Close the service when the loop exits:
try:
    run_training_loop()
finally:
    service.close()
cleanup_trainer_on_close=True deletes SDK-managed trainers. cleanup_deployment_on_close="scale_to_zero" releases deployment GPUs while keeping the deployment resource around for later reuse; use "delete" only when you want to remove the deployment entirely.

Operational guidance

  • Start from cookbook recipes for SFT, DPO, ORPO, GRPO, IGPO, and async RL; fork them when you need custom loop behavior.

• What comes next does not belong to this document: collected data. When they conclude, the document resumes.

Calculated properties

formula & space group & case & functional & remark & result \\
\hline
AgCu & P4/mmm, #123 & +1% uniaxial strain parallel to [100] & BEEF-vdW & doubtful & Fermi velocity averaged over the Fermi surface 11.79 10⁵ m/s \\
InB2Al4N7 & R3m, #160 & - & r²SCAN & - & E_form -0.99 eV atom⁻¹ \\
Mn3Al3SiGe2 & Amm2, #38 & - & MACE-MPA-0 (machine-learned potential) & - & G_Hill 85.26 GPa; aggregate Young's modulus Y (VRH) 207.4 GPa; maximum phonon frequency at Γ (simulation cell) 405.3 cm⁻¹; configurational energy (Fmm2 ordering taken as zero) 1.767 meV per atom; polycrystalline Poisson's ratio ν (Hill average) 0.216; v_L (polycrystal) 6.199 km/s \\
Ca3NiTiO6 & R-3c, #167 & - & MACE-MPA-0 (machine-learned potential) & - & volume per atom 12.2 A^3/atom \\
C10H10Cl2CdN6O2 & P-1, #2 & - & rVV10 & without LO-TO splitting & maximum zone-center phonon frequency (no LO-TO splitting) 3432 cm⁻¹ \\
LaScAl2O6 & P4/mmm, #123 & at p = 6 GPa & PBEsol & - & m_h* (harmonic average over directions) 0.818 m_e \\
WMoIrCu & Pmm2, #25 & - & PET-OMat-S (machine-learned potential) & - & E_form -0.02 eV atom⁻¹ \\
copper monoxide & P3m1, #156 & - & PBEsol & - & average DOS within approximately ±0.2 eV of the Fermi level 1.171 states/eV per atom \\
Ga8TeSe4S3 & P3m1, #156 & - & HSE06+D3 & - & volume per atom 24.6 A^3/atom \\
Nb2Pb & I4/mmm, #139 & - & PET-MAD-S 1.6 (machine-learned potential) & - & volume per atom 20.0 A^3/atom \\
PtCo3Al & Imm2 & on the lattice of PtCu3Al & PBEsol & - & average DOS within approximately ±0.2 eV of the Fermi level 0.934 states/eV per atom; spin polarisation in the vicinity of the Fermi level -59.74 %; G_Hill 70.97 GPa; aggregate Young's modulus Y (VRH) 186.0 GPa; largest atomic spin magnetic moment 1.751 Bohr magnetons; polycrystalline Poisson's ratio ν (Hill average) 0.310 \\
PbMn2Cl6 & P-31m & - & r²SCAN & - & volume per atom 25.6 A^3/atom \\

  • Use the managed service as the provisioning boundary in direct SDK code. Manager classes are documented only for compatibility and advanced lifecycle debugging.
  • Service mode supports both full-parameter and LoRA tuning. Set lora_rank=0 for full-parameter or a positive integer for LoRA.
  • Use save_weights_for_sampler(...) for normal sampler refresh. The SDK tracks the base/delta chain and performs weight sync through create_sampling_client(model_path=...) or create_deployment_sampler(model_path=...).
  • Use save_state(...) for DCP resume checkpoints. Sampler checkpoints are for serving/evaluation and promotion; DCP checkpoints restore training state.
  • Store the exact prompt set and sampler snapshot path for every evaluation sweep.